So, total cost to wear to today’s date: $125.00 + $60.00 = $185.00
Cost per wearing: $185.00 divided by 624 wearings = $.296…..29.6 CENTS.

The lonely little green dress shoe there belongs to me and has a wraparound sole put on with industrial glue along with a heel unit that comes down into the sole, a pretty common design these days. That pair of shoes breaks just about every rule I’m going to state below with regard to shoe investment: They are olive green, a once trendy color. They were a bargain which I have not gotten much wearing from. I can’t get them repaired due to the sole design. They will probably end up in the trash.

With women’s glued shoes, all you need is one really nasty piece of weather the first time you wear them, or a mis-step into a pothole filled with slush and salt and boom! That one wearing is going to cost you the entire cost of the shoes. And how much did you spend on the past pair of dress shoes you got? OK…so you hold your nose and buy the Chinese made ones from the big chain place and you only paid $35.00 for them. But still – you wore them how many times before they fell apart, you got tired of them because they were out of fashion, or you decided they hurt? Unless you got 118 wearings out of them, they cost you more than the DH’s shoes cost him.
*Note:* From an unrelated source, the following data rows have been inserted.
Calculated properties

Task: estimate the hybrid DFT (HSE06) result for the (001) surface of EuI2 (space group Pbca) (8.1 Å film).
Answer: largest local magnetic moment (spin contribution) 6.986 μB

Q: What does HSEsol give for Mo substituting for Sb in Ba3MnSb2O9 (space group P-3m1) (1 in 4) (remark: doubtful)?
A: The largest local magnetic moment (spin contribution) is 4.528 μB.

Q: What does N12 give for B2Co2O5 (space group P-1)?
A: The largest local magnetic moment (spin contribution) is 2.558 μB.

Task: estimate the hybrid DFT (HSE06) result for a (100)-oriented film of As2BaNiTi (around 12 Å in thickness).
Answer: largest local magnetic moment (spin contribution) 0.851 μB

Q: What does DFT-PBEsol give for a (110)-oriented surface of IrMnSnTi (space group F-43m) (4.4 Å thick film) (remark: doubtful)?
A: The largest local magnetic moment (spin contribution) is 2.913 μB.

Task: estimate the HSE12s result for the (010) surface of La2ZnIrO6 (space group P21/c) (5.7 Å film).
Answer: largest local magnetic moment (spin contribution) 0.558 μB

Task: estimate the hybrid DFT (HSE06) result for Cl6CsInV (space group P312) (remark: not the ground state).
Answer: largest local magnetic moment (spin contribution) 2.615 μB

Q: What does DFT-PBEsol give for a (100)-oriented surface of AmClO (space group P4/nmm) (5.9 Å thick film)?
A: The largest local magnetic moment (spin contribution) is 5.410 μB.

Task: estimate the mTASK result for AlH6Pr (space group R-3m).
Answer: largest local magnetic moment (spin contribution) 1.845 μB

Task: estimate the DFT (r2SCAN) result for F6Li2MgMn (space group R3).
Answer: largest local magnetic moment (spin contribution) 4.399 μB

Task: estimate the hybrid DFT (HSE06) result for Cs2MgMnF6 (space group P4/mmm).
Answer: largest local magnetic moment (spin contribution) 4.294 μB

Q: What does MS-B86bl give for CdF6NiRb2 (space group Fm-3m) (remark: not the ground state)?
A: The largest local magnetic moment (spin contribution) is 1.742 μB.

Q: What does DFT (r2SCAN) give for FeLiO2 (space group Cmcm)?
A: The largest local magnetic moment (spin contribution) is 4.093 μB.
When FeLiO2 (tetragonal, I41/amd) is measured, the ordered moment is 4.5 μB (for Fe, 77 K).

Task: estimate the DFT (r2SCAN) result for FeO6YZn (space group P312).
Answer: largest local magnetic moment (spin contribution) 2.454 μB

Q: What does hybrid DFT (HSE06) give for NiCl2 (space group P63mc)?
A: The largest local magnetic moment (spin contribution) is 1.602 μB.
In experiments on NiCl2 (R-3m), the ordered moment is 2.11 μB (for Ni).

Task: estimate the hybrid DFT (HSE06) result for a (10-10)-oriented surface of Cl6CrNaTl2 (space group P-3m1) (17.9 Å thick film).
Answer: largest local magnetic moment (spin contribution) 2.878 μB

Task: estimate the hybrid DFT (HSE06) result for manganese at the iridium position (Mn_{Ir}) in Al4EuIrSi2 (space group P4/mmm) (1/4 substitution).
Answer: largest local magnetic moment (spin contribution) 6.916 μB

Task: estimate the HSE03 result for the (100) surface of LaFe2AlO6 (space group Imm2) (11.1 Å film).
Answer: largest local magnetic moment (spin contribution) 4.095 μB

Task: estimate the LDA (VWN) result for a (001) film of Tm (about 8 Å thick, with La for the outermost Tm).
Answer: largest local magnetic moment (spin contribution) 1.293 μB

Task: estimate the SCAN result for Mo2O10TiV (space group P4).
Answer: largest local magnetic moment (spin contribution) 0.948 μB

Q: What does HSE06+SOC give for CrGe2F6 (space group P-1)?
A: The largest local magnetic moment (spin contribution) is 3.752 μB and the maximum on-site orbital magnetic moment (absolute value) is 0.040 μB.

Q: What does DFT-PBEsol give for the (110) surface of Mg2Sc2Co (space group I4/mmm) (8.8 Å film)?
A: The largest local magnetic moment (spin contribution) is 0.000 μB.

Task: estimate the HISS result for a (11-20)-oriented surface of CrKSeTe (space group R3m) (3.9 Å thick film).
Answer: largest local magnetic moment (spin contribution) 3.409 μB

Task: estimate the hybrid DFT (HSE06) result for the (010) surface of AgNi2GaF8 (space group Cmmm) (10.1 Å film).
Answer: largest local magnetic moment (spin contribution) 1.802 μB

Task: estimate the DFT (r2SCAN) result for a neutral interstitial lithium atom (Li_{i}) in HfO8Ti2W (space group C2/m) (cell size N_atoms = 36).
Answer: largest local magnetic moment (spin contribution) 0.831 μB

Q: What does DFT-PBEsol give for a (100)-oriented surface of MnNbO4 (space group I-4m2) (3.9 Å thick film)?
A: The largest local magnetic moment (spin contribution) is 3.538 μB.

Task: estimate the DFT (r2SCAN) result for a (100)-oriented surface of BiBrMnS2 (space group C2/m) (12.5 Å thick film) (remark: not the ground state).
Answer: largest local magnetic moment (spin contribution) 4.495 μB

Q: What does hybrid DFT (HSE06) give for tetragonal spinel MnO4V2 (space group I41/amd) (remark: not the ground state)?
A: The largest local magnetic moment (spin contribution) is 4.527 μB.
Experiment gives MnO4V2 (Fd-3m) an ordered moment of 4.2 μB (for Mn, roughly, at 5 K, by neutron diffraction, on a powder).

Q: What does DFT (r2SCAN) give for iron at the indium position (Fe_{In}) in BIn2P3 (space group I-4m2) (1/10 substitution)?
A: The largest local magnetic moment (spin contribution) is 1.380 μB.

Q: What does RS-DDH give for a neutral missing astatine atom (v_{At}) in AtFr (space group Pm-3m) (cell size N_atoms = 32)?
A: The largest local magnetic moment (spin contribution) is 0.005 μB.

Q: What does hybrid DFT (HSE06) give for a (100) film of Fe2O3 (about 10 Å thick, with Co for the outermost Fe)?
A: The largest local magnetic moment (spin contribution) is 2.242 μB.

Q: What does r2SCAN+rVV10 give for MnO2S2Sr2Zn (space group Cm)?
A: The largest local magnetic moment (spin contribution) is 3.886 μB.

Compound & Space group & Theory & Remark & Energy relative to the P42/mnm order [meV/atom] \\
\hline
orthorhombic MgSb$_2$O$_6$ & Cmmm & PBE+D3(BJ) & doubtful: it includes the strain energy of another functional's geometry & 65.08 \\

DFT-PBE predicts that Zr<sub>2</sub>LaKO<sub>6</sub> (I-42m) (+4.5% (100) biaxial strain) has a theoretical lowest direct bandgap of 3.433 eV. HSE06@PBE predicts that InGaAl2N4 (Pm) (+2.25% biaxial strain in the (010) plane, other dimensions held) has a theoretical lowest direct bandgap of 2.508 eV. Measurements on GaS (P63/mmc) find a smallest direct gap of 3.05 eV. DFT-HSE06 predicts that hexagonal gallium(II) sulfide has a theoretical lowest direct bandgap of 2.635 eV. GLLB-SC predicts that In2GaAl3P2N4 (P1) has a theoretical lowest direct bandgap of 2.557 eV. HSE03 predicts that a sheet of MgZnBr4 has a theoretical lowest direct bandgap of 4.821 eV. In experiments on Si3N4 (P31c), the optical gap is 5.6 eV (powder, diffuse reflectance edge). PBE0 predicts that alpha-Si3N4 (P31c) has a theoretical lowest direct bandgap of 6.888 eV. When unstrained HfO2 (monoclinic, P21/c) is measured, the smallest direct gap is 5.61 eV (powder, 300 K, diffuse reflectance). DFT-PBEsol predicts that monoclinic HfO2 (P21/c) (+1.5% biaxial strain in the (001) plane) has a theoretical lowest direct bandgap of 4.002 eV. GLLB-SC predicts that TiZr<sub>2</sub>HfO<sub>8</sub> (P2) (P = 6 GPa) has a theoretical lowest direct bandgap of 5.567 eV. As measured, PbSe0.5Te0.5 (alloy, Fm-3m) has a band gap of 0.3 eV (300 K, optical gap). SCAN gives Pb<sub>2</sub>SeTe (P-4m2) a theoretical lowest direct bandgap of 0.783 eV. TPSS predicts that TiSc<sub>2</sub>SrO<sub>6</sub> (P4/mmm) has a theoretical lowest direct bandgap of 0.357 eV. PBEsol+D3 gives a sheet of CdI2 (+3% biaxial strain in its plane) a theoretical lowest direct bandgap of 2.790 eV. HSE06@PBE gives an isolated sheet of Ga<sub>4</sub>N<sub>3</sub>Cl<sub>3</sub> a theoretical lowest direct bandgap of 3.926 eV.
Computed values

At the r²SCAN level, hexagonal tungsten disilicide [P6_222, No. 180] shows a B_0 of 235 GPa. In the lab, WSi2 (I4/mmm) shows a bulk modulus of 222 GPa.

According to r2SCAN+rVV10, for the best-conducting or the mean polarisation, Ba3La2Ge2Se4 [P63/mmc] (remark: above a zero of ε1 at 1.16 eV that is too damped to count) has an energy ħω_pl of the lowest plasma resonance (highest-conductivity or mean polarisation) of 11.52 eV.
[DFT (r2SCAN)] BaScCo4P4 (barium scandium cobalt phosphide) in P4/mmm: permittivity at 633 nm (ε1) = 2.1, permittivity at 633 nm (ε2) = 11
[DFT (r2SCAN)] CaAg4In6 intermetallic in I-42m: volume = 24.1 Å³/atom
[r²SCAN+U] Mn3OF8 in Cc: elastic constant (C44) = 54.0 GPa, elastic constant (C55) = 53.2 GPa, elastic constant (C66) = 39.4 GPa, elastic constant (C15) = -21.1 GPa, elastic constant (C25) = 19.0 GPa, elastic constant (C35) = 5.2 GPa
[DFT (r2SCAN)] Ba2Mg4Sn3Bi intermetallic in P-4m2: volume = 30.0 Å³/atom
[DFT (r2SCAN)] Mg4PtAu3 intermetallic in P4/mmm: elastic constant (C11) = 113 GPa, elastic constant (C12) = 95.6 GPa, elastic constant (C13) = 92.7 GPa, elastic constant (C33) = 118 GPa, elastic constant (C44) = 62.2 GPa, elastic constant (C66) = 63.1 GPa
[DFT (r2SCAN)] YSc3Ni8 intermetallic in P3m1: width of hyperbolic range = 0.00 eV, mean interband ε2 from 800 to 2500 nm = 56
[r²SCAN+U] Ba3Fe2O8 in C2/m: shear modulus = 28.4 GPa, Young's modulus = 75.7 GPa, Poisson ratio = 0.33, density = 5.33 g/cm³, hydrostatic bulk modulus = 73.9 GPa, universal anisotropy index = 0.77
[r²SCAN+U] K3Cu2HgF9 (potassium copper mercury fluoride) in C2: computed band gap = 2.45 eV
[r²SCAN+U shifted to the HSE06 gap] Sr2MnTaO6 in C2/m: refractive index at 589 nm (along b) = 2.22, refractive index at 589 nm (at 41° from a) = 2.22, refractive index at 589 nm (at 21° from c) = 2.31
[r²SCAN+rVV10 shifted to the HSE06 gap] C8H10N4NiO6S2 in P-1: onset of direct absorption at 1 per μm = 3.84 eV, computed onset above band gap = 0.25 eV, onset of direct absorption at 10 per μm = 4.52 eV, direct absorption at 589 nm = 0.00 per μm, efficiency of an ideal solar cell 0.5 μm thick by direct absorption = 0.3 %
[r²SCAN+rVV10 shifted to the HSE06 gap] C8H9N3O2S2 in P-1: onset of direct absorption at 1 per μm = 3.66 eV, computed onset above band gap = 0.13 eV, onset of direct absorption at 10 per μm = 3.81 eV, direct absorption at 589 nm = 0.00 per μm, efficiency of an ideal solar cell 0.5 μm thick by direct absorption = 0.7 %
[r²SCAN+U] MoFeLaCaO6 in Pc: hole mass (along b) = 2.5 m_e, hole mass (at 3° from a) = 2.8 m_e, hole mass (at 3° from the normal to the ab plane) = 20 m_e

And he still has these shoes with the brand new soles and heels on them which will last him another 2 years and another 208 wearings, which will lower the cost per wear to….22 cents per wearing. You can never catch up. Your per wearing cost for shoes is always going to be more…unless….

Unless you do certain things to
a) increase the lifetime wearability of your shoes
b) increase the lifetime fashion-ability and style of your shoes
c) monitor your shoe wear

Now, for me to tell women to go out and buy welted dress shoes is really sort of fruitless. Even if you lived in a place like New York and could find an actual custom shoe maker there (and there are several), you probably would not be able to get a welted shoe made on a dress heel last. You would get a shoe that fit you better. You would get a shoe that would have components that you wanted and at a quality you wanted, but you would probably end up with a glued shoe. So, how do you increase the lifetime wearability of your shoes?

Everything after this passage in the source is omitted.